| Task to carry out |
List the three things that the text about triathlon training names as taking your mind off the tiredness.

| Study text |
________

With the Great British Weather placing outdoor training firmly on the backburner, it’s been a fortnight confined to barracks for the girls this month which has meant plenty of gym triathlons as they settle into training across three disciplines.
Sensing a gentle comfort blanket descending over these sessions, I suggested a 30km bike instead as we headed to the gym one evening.
“Thirty kilometres?” Giovanna looked at me like I’d suggested walking to the moon. Erica and Anya just looked pale. None had ever done more than 10kms on the bikes until this point.
But a little fear was good – it’s a great motivator, and a natural byproduct of pushing your boundaries. With the bike leg at Alpe d’Huez being 30km, and with it also topping the ‘scary’ list for the whole team, I hoped that bagging the distance now would help break that fear down. I was confident they could all do it, but not certain and it was a concerned foursome that headed into the gym.
With the stress on making the distance rather than speed or power, a happily spinning trio sailed past five kilometres and easily onto ten. But when I returned at 15, the smiles were gone, the chat down to the occasional grunt and the sweat was rising – natural competition meant they were all sneaking peaks at each other’s odometers mindful not to let anyone pull too far ahead.
By 25km they were hauling the pedals hard, dripping in sweat and looking shattered but none were giving up, and soon after, in swift succession they all racked up the 30km milestone.
High fives went round and as they cooled down broad grins spread across exhausted faces.
“I can’t believe we made it,” said Erica as the three of them walked, rubber-legged towards the changing rooms. “Counting got me through that,” she added, “like they do in the military when they run and chant a count to keep pace”.
Turns out the other two were doing their own versions of the same thing – it must have been catching, and for good reason. Music, counting, daydreaming, all of these things take your mind off the tiredness and the messages coming at you from your brain to stop. If you can temporarily ignore these signals you can break through to a new level, gradually raising the threshold where your natural mental defences kick in as you do.

________

| Data to examine |
{"formula": "CsKTe", "sg": "P4/nmm, tetragonal", "xc": "r2SCAN+rVV10", "lattice thermal conductivity along a at 300 K by the Boltzmann equation in r2SCAN [W/(m K)]": 0.96, "lattice thermal conductivity along b at 300 K by the Boltzmann equation in r2SCAN [W/(m K)]": 0.96, "lattice thermal conductivity along c at 300 K by the Boltzmann equation in r2SCAN [W/(m K)]": 0.76, "free path beyond which half of the heat is carried at 300 K by the Boltzmann equation in r2SCAN [nm]": 9.0, "mean lattice thermal conductivity with one isotope of each element at 300 K by the Boltzmann equation in r2SCAN [W/(m K)]": 0.90, "share of the heat-carrying phonons' scattering that is by four-phonon collisions at 300 K by the Boltzmann equation in r2SCAN [%]": 24.0}
{"formula": "ordered Cs0.5Rb0.5O", "sg": "P-62m, hexagonal", "xc": "an optimally tuned hybrid with spin-orbit coupling", "calculated band gap [eV]": 5.5}
{"formula": "cadmium tetraphosphide", "sg": "P21/c, monoclinic", "xc": "DFT-r2SCAN", "net moment [μB/atom]": 0.0}
{"formula": "Ca3CdO4", "sg": "Cmmm", "xc": "r2SCAN's bands fitted to HSE06's (with spin-orbit coupling)", "band gap of the bands used, in HSE06 with spin-orbit coupling [eV]": 4.25}
{"formula": "La2IrO6", "sg": "P21/c, monoclinic", "xc": "DFT-HSE06", "calculated least direct gap [eV]": 2.02, "calculated band gap with spin-orbit coupling [eV]": 1.88}
{"formula": "Y2Fe2Ni15", "sg": "R-3m", "xc": "DFT-r2SCAN", "width of the hyperbolic range of photon energy [eV]": 0.00, "chroma C*": 1, "lightness L*": 83, "redness a*": -1, "yellowness b*": 0.0, "least plasma energy over polarisations [eV]": 3.26}
{"formula": "TmZnAsO", "sg": "P4/nmm, tetragonal", "xc": "DFT-r2SCAN", "lattice thermal conductivity in its best direction at 300 K by the Boltzmann equation in r2SCAN [W/(m K)]": 6.97}
{"formula": "Ca5Sn3H", "sg": "I4/mcm, tetragonal", "xc": "DFT-r2SCAN", "volume [Å³/atom]": 28}
{"formula": "copper(II) tantalate", "sg": "P42/mnm, tetragonal", "xc": "r2SCAN+U", "volume [Å³/atom]": 11}
{"formula": "MgHgSe2", "sg": "I-42d", "case": "(100) surface", "xc": "DFT-r2SCAN", "surface energy [J/m2]": 0.4}
{"formula": "Ti4ZnBi2", "sg": "I4/mcm, tetragonal", "xc": "DFT-r2SCAN", "bulk modulus [GPa]": 79}
{"formula": "Nb6MoRu(0001) surface", "sg": "R-3m, rhombohedral", "xc": "r2SCAN+rVV10", "surface energy [J/m2]": 3.0}
{"formula": "CsMgP", "sg": "P4/nmm", "case": "temperature: 300", "xc": "r2SCAN+rVV10", "lattice thermal conductivity along c at 300 K by the Boltzmann equation in r2SCAN [W/(m K)]": 1.51}
{"formula": "AgGaSnS4", "sg": "I-4, tetragonal", "xc": "DFT-HSE06", "calculated band gap [eV]": 2.6}
{"formula": "ScZr2N3", "sg": "I4/mmm", "xc": "DFT-r2SCAN", "net moment [μB/atom]": 0.0}
{"formula": "AgMg2InS4", "sg": "Cm", "xc": "DFT-HSE06", "volume [Å³/atom]": 24}
{"formula": "TlSr4O5", "sg": "I4/m, tetragonal", "xc": "r2SCAN+rVV10", "width of the clear window above the lowest plasmon [eV]": 0.53, "width of the hyperbolic range of photon energy [eV]": 0.91, "chroma C*": 12, "lightness L*": 55, "redness a*": -8, "yellowness b*": 9}
{"formula": "Na3Sn4S8", "sg": "C2/m", "xc": "r2SCAN+rVV10", "volume [Å³/atom]": 22}
{"formula": "BaFe(PO4)F2", "sg": "P21/c", "xc": "r2SCAN+U", "bulk modulus [GPa]": 86}
{"formula": "MgRh2", "sg": "P63/mmc, hexagonal", "xc": "r2SCAN+rVV10", "net moment [μB/atom]": 0.0}
{"formula": "BeGeAsP", "sg": "Cc, monoclinic", "xc": "DD-r2SCANH with spin-orbit coupling", "calculated band gap [eV]": 1.4}
{"formula": "InSbS4", "sg": "P2/m, monoclinic", "xc": "strained cells' levels (r2SCAN, without spin-orbit coupling)", "electrons' deformation potential [eV]": 1.0}
{"formula": "ScMn4Ga4Al4", "sg": "I4/mmm", "xc": "DFT-r2SCAN", "density [g/cm³]": 5.52, "energy above competing phases [meV/atom]": 54, "cohesive energy [eV/atom]": 3.59, "states at Fermi level [per eV per atom]": 0.54}
{"formula": "ordered Mg0.2Cd0.8O", "sg": "P-6m2, hexagonal", "xc": "Boltzmann equation in the hybrid HSE06", "remark": "metallic, and in good metals electrons carry most of the heat; the lattice part leaves out scattering by electrons, so may be too high", "share of the lattice thermal conductivity that is tunnelling between modes at 300 K by the Boltzmann equation in HSE06 [%]": 12.07, "ratio of the best direction's lattice thermal conductivity to the worst's at 300 K by the Boltzmann equation in HSE06": 1.62, "lattice thermal conductivity in its worst direction at 300 K by the Boltzmann equation in HSE06 [W/(m K)]": 4.30, "mean width of the phonons, as a share of their frequency, at 300 K by the Boltzmann equation in HSE06 [%]": 7.94, "mean lattice thermal conductivity in HSE06 at 300 K [W/(m K)]": 5.19}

________

| Result for this task |
- Music
- Counting
- Daydreaming